Onion remained in St. Louis, but when Bliss established a paper called The Publisher, and wanted an editor, he was chosen for the place, originally offered to his brother; the latter, writing to Onion, said:
If you take the place with an air of perfect confidence in yourself, never once letting anything show in your bearing but a quiet, modest, entire, and perfect confidence in your ability to do pretty much anything in the world, Bliss will think you are the very man he needs; but don't show any shadow of timidity or unsoldierly diffidence, for that sort of thing is fatal to advancement.
I warn you thus because you are naturally given to knocking your pot over in this way, when a little judicious conduct would make it boil.
LXXXI
SOME FURTHER LITERARY MATTERS
Meantime The Innocents Abroad had continued to prosper. Its author ranked mainly as a humorist, but of such colossal proportions that his contemporaries had seemed to dwindle; the mighty note of the "Frog of Calaveras" had dwarfed a score of smaller peepers. At the end of a year from its date of publication the book had sold up to 67,000 and was continuing at the rate of several thousand monthly.

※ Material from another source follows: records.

Sr₂AlAu (space group Amm2, orthorhombic)
functional: LDA+SOC
density of states within about 0.2 eV of the Fermi level: 0.784 states/eV per atom
mean Fermi velocity: 3.391 10⁵ m/s

Ti₃SnH (space group Pm3̄m, cubic)
functional: LDA
density of states within about 0.2 eV of the Fermi level: 1.223 states/eV per atom

La₂Ag₂SiZn (space group P3m1, trigonal), in the unit cell of La₂Ag₂SiSn
functional: optB88-vdW
density of states within about 0.2 eV of the Fermi level: 0.959 states/eV per atom

MoSi (space group P4/nmm, tetragonal)
functional: PBEsol
density of states within about 0.2 eV of the Fermi level: 0.353 states/eV per atom
shear modulus (Hill average): 155.8 GPa
Young's modulus (Hill average): 382.8 GPa
elastic constant C11: 361.5 GPa
elastic constant C12: 159.4 GPa
elastic constant C13: 164.8 GPa

Nb3Mo5 (space group Im-3m)
functional: LDA
density of states within about 0.2 eV of the Fermi level: 0.487 states/eV per atom
shear modulus (Hill average): 103.6 GPa
Young's modulus (Hill average): 273.7 GPa
elastic constant C11: 454.4 GPa
elastic constant C12: 155.8 GPa
elastic constant C44: 80.78 GPa

Ba2Hg3Ga (space group Pmm2)
functional: HISS
remark: doubtful
density of states within about 0.2 eV of the Fermi level: 0.450 states/eV per atom

SrLaAg2Sb2 (space group P-3m1)
functional: HSE06
density of states within about 0.2 eV of the Fermi level: 0.317 states/eV per atom

CaZn3Ge (space group P4mm)
functional: WC
density of states within about 0.2 eV of the Fermi level: 0.253 states/eV per atom

In3Ir2Ag (space group P4/mmm)
functional: PBEsol
density of states within about 0.2 eV of the Fermi level: 0.362 states/eV per atom

MoCu₂Au₂ (space group P3̄m1, trigonal), in the unit cell of MoPd₂Au₂
functional: PBEsol
density of states within about 0.2 eV of the Fermi level: 0.556 states/eV per atom

NbV₂C (space group Cmcm, orthorhombic)
functional: PBEsol
density of states within about 0.2 eV of the Fermi level: 0.516 states/eV per atom

Ge₄Si₃C (space group Pm, monoclinic), biaxially strained by -3.6% in the (100) plane, cell otherwise fixed
functional: LDA
density of states within about 0.2 eV of the Fermi level: 0.150 states/eV per atom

Calculated properties

Task: estimate the RPBE//r2SCAN+rVV10 result for the ligand transfer F* + SiBr4 → Br* + SiFBr3, which hands Br to a top Ga atom (originally bonded to 3 F and 2 O) on fluorine-passivated β-Ga2O3(010) with 11.6 fluorine atoms per nm² (1.37 nm^2 surface supercell) (remark: not checked against measurements; the surface is metastable, as it has a lower form).
Answer: adsorption energy before reaction (negative if bound) 0.63 eV, reaction energy (from the separated reactants to the separated products) -0.75 eV, reaction energy (from the separated reactants to the adsorbed products, before desorption) -0.21 eV, desorption energy of the gaseous product -0.54 eV and reaction energy (from the separated reactants to the separated products, in the surface's lowest form found) -0.85 eV

Q: What does RPBE//r2SCAN+rVV10 give for the ligand transfer F* + SiCl2(CH3)2 → Cl* + SiFCl(CH3)2, which hands Cl to a top Hf atom (originally bonded to 6 F) on HfF4 (100) (1.52 nm^2 surface supercell) (remark: not checked against measurements)?
A: The adsorption energy before reaction (negative if bound) is 0.36 eV, the reaction energy (from the separated reactants to the separated products) is -0.05 eV, the reaction energy (from the separated reactants to the adsorbed products, before desorption) is 0.35 eV and the desorption energy of the gaseous product is -0.41 eV.

Task: estimate the RPBE//r2SCAN+rVV10 result for the reaction Ga(CH3)3(g) → Ga(CH3)2* + CH3* (dissociative adsorption; Ga(CH3)2 goes to the P atom and CH3 to the Ga atom) at the two atoms of one dimer (bare Ga and bare P) on clean GaP(001)-2×4 with mixed dimers (2.36 nm² cell) (remark: not checked against measurements).
Answer: adsorption energy before reaction (negative if bound) -0.15 eV and reaction energy (from the separated reactants to the product) -0.68 eV

Q: What does r2SCAN+rVV10 give for the etch step (*N)2(*NH)SiF + H2O(g) → (*N)2SiF(OH)···*NH2 (H2O adding across the Si-N back bond (to *NH); biaxially strained by +2%) on (0001)-oriented β-Si3N4 covered by NH2 and NH species at respective areal densities of 6.0 and 6.0 per nm² (supercell cross-section 1.56 nm²) (remark: not checked against measurements)?
A: The adsorption energy before reaction (negative if bound) is -0.45 eV and the reaction energy (from the separated reactants to the product) is 0.48 eV.

Task: estimate the HSE06-D3(BJ)//r2SCAN+rVV10 result for the etch step HF(g) → F (on 1 In) + H (on 1 O) (HF splitting its H-F bond, starting over In and O) on fluorinated bixbyite In2O3(111), with 3.4 bridging F per nm² (1.78 nm² cell) (remark: not checked against measurements).
Answer: adsorption energy before reaction (negative if bound) -1.07 eV and reaction energy (from the separated reactants to the product) -1.08 eV

Task: estimate the r2SCAN+rVV10 result for the etch step (*O)3Si(CF3) + HF(g) → (*O)3SiF + CHF3(g) (HF replacing CF3) on α-cristobalite SiO2(101) surface with 4.9 single silanols/nm² (supercell cross-section 1.63 nm²) (remark: not checked against measurements).
Answer: adsorption energy before reaction (negative if bound) -0.67 eV, reaction energy (from the separated reactants to the separated products) -1.82 eV, reaction energy (from the separated reactants to the adsorbed products, before desorption) -2.12 eV and desorption energy of the gaseous product 0.31 eV

Task: estimate the rev-vdW-DF2//r2SCAN+rVV10 result for the reaction Si2H6(g) → SiH3* + SiH3* (dissociative adsorption) at two bonded surface atoms (bare Ge and bare Ge) on Si(110) surface with all other surface sites capped by H (periodic surface cell, 1.25 nm²) (remark: not checked against measurements).
Answer: adsorption energy before reaction (negative if bound) -0.39 eV and reaction energy (from the separated reactants to the product) -1.76 eV

Task: estimate the ωB97M-V//r2SCAN+rVV10 result for the ligand transfer O* + Hacac → O-H* + acac*, which hands acac to a top Ti atom (originally bonded to 5 O) on bare anatase TiO2(101) (1.55 nm^2 surface supercell) (remark: not checked against measurements).
Answer: adsorption energy before reaction (negative if bound) -1.36 eV and reaction energy (from the separated reactants to the product) -1.55 eV

Q: What does RPBE//r2SCAN+rVV10 give for the etch step (*Ge)SiHF2 + HCl(g) → *GeH + SiHClF2(g) (HCl breaking the last Si-Ge back bond) on slab of Ge(111) whose top-layer atoms are each capped with one H (supercell cross-section 1.25 nm²) (remark: not checked against measurements)?
A: The adsorption energy before reaction (negative if bound) is 0.02 eV, the reaction energy (from the separated reactants to the separated products) is -0.85 eV, the reaction energy (from the separated reactants to the adsorbed products, before desorption) is -0.75 eV and the desorption energy of the gaseous product is -0.10 eV.

Q: What does r2SCAN+rVV10 give for the etch step (*Si)2(*SiH)SiH + H2O(g) → (*Si)(*SiH)SiH(OH) + *SiH (H2O breaking the Si-Si back bond) on Si(100)-(2×1) passivated with one H per dimer atom (two per dimer) (1.18 nm^2 surface supercell) (remark: not checked against measurements)?
A: The adsorption energy before reaction (negative if bound) is -0.25 eV and the reaction energy (from the separated reactants to the product) is -0.06 eV.

Task: estimate the HSE06-D3(BJ)//r2SCAN+rVV10 result for the reaction SiCl4(g) → SiCl3* + Cl* (dissociative adsorption; SiCl3 goes to the C atom and Cl to the Si atom) at an atom of a step's edge and a top atom bonded to it (bare Si and bare C) on otherwise H-covered 4H-SiC(000-1) with bilayer steps (2.62 nm² cell) (remark: not checked against measurements).
Answer: adsorption energy before reaction (negative if bound) -0.58 eV and reaction energy (from the separated reactants to the product) -3.70 eV

Task: estimate the HSE06-D3(BJ)//r2SCAN+rVV10 result for the ligand transfer F* + SiCl2(CH3)2 → Cl* + SiFCl(CH3)2, which hands Cl to a top Zr atom (originally bonded to 5 F and 3 O) on F-terminated m-ZrO2(-111) (18.0 F nm⁻²) (1.33 nm^2 surface supercell) (remark: not checked against measurements; the starting site has a lower form; the surface is metastable, as it has a lower form).
Answer: adsorption energy before reaction (negative if bound) -0.73 eV, reaction energy (from the separated reactants to the adsorbed products, before desorption) -0.58 eV and reaction energy (from the separated reactants to the separated products, in the surface's lowest form found) -0.10 eV

Task: estimate the rev-vdW-DF2//r2SCAN+rVV10 result for the reaction BH3(g) → BH2* + H* (dissociative adsorption; BH2 goes to the Ge atom and H to the Sn atom) at neighbouring atoms of two dimers in one row (bare Ge and bare Sn) on clean Ge(001) 2×1 (periodic surface cell, 2.56 nm²) (remark: not checked against measurements).
Answer: adsorption energy before reaction (negative if bound) -1.19 eV, reaction energy (from the separated reactants to the product) -0.50 eV and reaction energy (from the separated reactants to the product, at the best site found) -1.07 eV

Q: What does rev-vdW-DF2//r2SCAN+rVV10 give for the reaction H2(g) + CH3* → H* + CH4(g) (exchange with a surface group; the molecule's H atom bonds to the surface group's C atom, and the rest of the molecule stays on the surface) at a surface Ga atom on otherwise clean GaAs(001)-c(4×4)α (a neighbouring As bears H, the dimer is the middle one of its block, 1.28 nm² cell) (remark: not checked against measurements)?
A: The adsorption energy before reaction (negative if bound) is -0.06 eV, the reaction energy (from the separated reactants to the separated products) is -0.26 eV, the reaction energy (from the separated reactants to the adsorbed products, before desorption) is -0.40 eV and the desorption energy of the gaseous product is 0.14 eV.

Q: What does r2SCAN+rVV10 give for the reaction SiH3(NiPr2) → SiH3* + NiPr2* (dissociative adsorption) on uncovered Mo(110) surface (periodic surface cell, 1.12 nm²) (remark: not checked against measurements)?
A: The adsorption energy before reaction (negative if bound) is -3.18 eV, the reaction energy (from the separated reactants to the product) is -3.34 eV and the reaction energy (from the separated reactants to the product, at the best site found) is -3.75 eV.

Q: What does rev-vdW-DF2//r2SCAN+rVV10 give for the reaction Cl(g) + H* → HCl(g) (abstraction by a radical) at a surface Ge atom on hydrogen-terminated Ge(111) surface (periodic surface cell, 1.25 nm²) (remark: not checked against measurements)?
A: The adsorption energy before reaction (negative if bound) is -1.88 eV, the reaction energy (from the separated reactants to the separated products) is -1.85 eV, the reaction energy (from the separated reactants to the adsorbed products, before desorption) is -2.06 eV and the desorption energy of the gaseous product is 0.21 eV.

Task: estimate the ωB97M-V//r2SCAN+rVV10 result for the etch step *HfF5 + HCl(g) → *HfF5-Cl + H (on 1 F) (HCl splitting its H-Cl bond) on fluorinated monoclinic HfO2(-111), with 18.3 F per nm² (1.31 nm² cell) (remark: not checked against measurements; the surface is metastable, as it has a lower form).
Answer: adsorption energy before reaction (negative if bound) -0.38 eV

Q: What does RPBE//r2SCAN+rVV10 give for the etch step *Mg + *OH + HCl(g) → *Mg-Cl + H2O(g) (HCl turning OH into H2O; once the site has reacted with 1 HCl) on bare MgO(100) slab (supercell cross-section 1.41 nm²) (remark: not checked against measurements)?
A: The adsorption energy before reaction (negative if bound) is -0.31 eV and the reaction energy (from the separated reactants to the separated products) is 0.46 eV.

Task: estimate the HSE06-D3(BJ)//r2SCAN+rVV10 result for the etch step CH3F(g) → CH3 (on 1 O) + F (on 1 In and 1 Zn) (CH3F breaking its C-F bond) on amorphous InGaZnO4 at zero adsorbate coverage (1.16 nm^2 surface supercell) (remark: not checked against measurements; one patch of a glass that a learned potential made).
Answer: adsorption energy before reaction (negative if bound) -0.75 eV and reaction energy (from the separated reactants to the product) -0.40 eV

Task: estimate the RPBE//r2SCAN+rVV10 result for the ligand transfer F* + SiCl2(CH3)2 → Cl* + SiFCl(CH3)2, which hands Cl to a top Zr atom (originally bonded to 6 F) on β-ZrF4(100) (1.54 nm² cell) (remark: not checked against measurements).
Answer: adsorption energy before reaction (negative if bound) 0.42 eV, reaction energy (from the separated reactants to the separated products) -0.03 eV, reaction energy (from the separated reactants to the adsorbed products, before desorption) 0.53 eV and desorption energy of the gaseous product -0.56 eV

Q: What does HSE06-D3(BJ)//r2SCAN+rVV10 give for the reaction Si2H6(g) → SiH3* + SiH3* (dissociative adsorption) at the two atoms of one dimer (bare Si and bare Si) on otherwise H-covered Si(001)-2×1, with one Ga atom just under the site (2.36 nm² cell) (remark: not checked against measurements)?
A: The adsorption energy before reaction (negative if bound) is -0.64 eV and the reaction energy (from the separated reactants to the product) is -2.04 eV.

Q: What does rev-vdW-DF2//r2SCAN+rVV10 give for the reaction PH3(g) → PH2* + H* (dissociative adsorption) at the two atoms of one dimer (bare Si and bare Si) on Si0.25Ge0.75 (001) surface, 2×1 reconstruction, no adsorbates (periodic surface cell, 2.51 nm²) (remark: not checked against measurements; one random arrangement of the alloy)?
A: The adsorption energy before reaction (negative if bound) is -1.09 eV and the reaction energy (from the separated reactants to the product) is -2.02 eV.

Q: What does rev-vdW-DF2//r2SCAN+rVV10 give for the etch step HCl(g) → Cl (on 1 Ru) + H (on 1 O) (HCl splitting its H-Cl bond, starting over Ru and O) on Ru(0001), with a quarter layer of O in hcp hollows (2×2) (1.01 nm² cell) (remark: not checked against measurements)?
A: The adsorption energy before reaction (negative if bound) is -0.61 eV and the reaction energy (from the separated reactants to the product) is -1.02 eV.

Task: estimate the rev-vdW-DF2//r2SCAN+rVV10 result for the etch step HBr(g) → Br (on 1 Ga) + H (on 1 As) (HBr splitting its H-Br bond, starting over Ga and As) on bare In0.5Ga0.5As(110) (1.46 nm² cell) (remark: not checked against measurements; the alloy is an ordered stand-in).
Answer: adsorption energy before reaction (negative if bound) -0.31 eV, reaction energy (from the separated reactants to the product) -1.12 eV and energy of the same dissociation (from the separated reactants to its lowest product found, which may be bonded otherwise than in the equation) -1.27 eV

"You are running it in staving, tiptop, first-class style," Clemens wrote to Bliss. "On the average ten people a day come and hunt me up to tell me I am a benefactor! I guess that is a part of the program we didn't expect, in the first place."
Apparently the book appealed to readers of every grade. One hundred and fifteen copies were in constant circulation at the Mercantile Library, in New York, while in the most remote cabins of America it was read and quoted. Jack Van Nostrand, making a long horseback tour of Colorado, wrote:
I stopped a week ago in a ranch but a hundred miles from nowhere. The occupant had just two books: the Bible and The Innocents Abroad--the former in good repair.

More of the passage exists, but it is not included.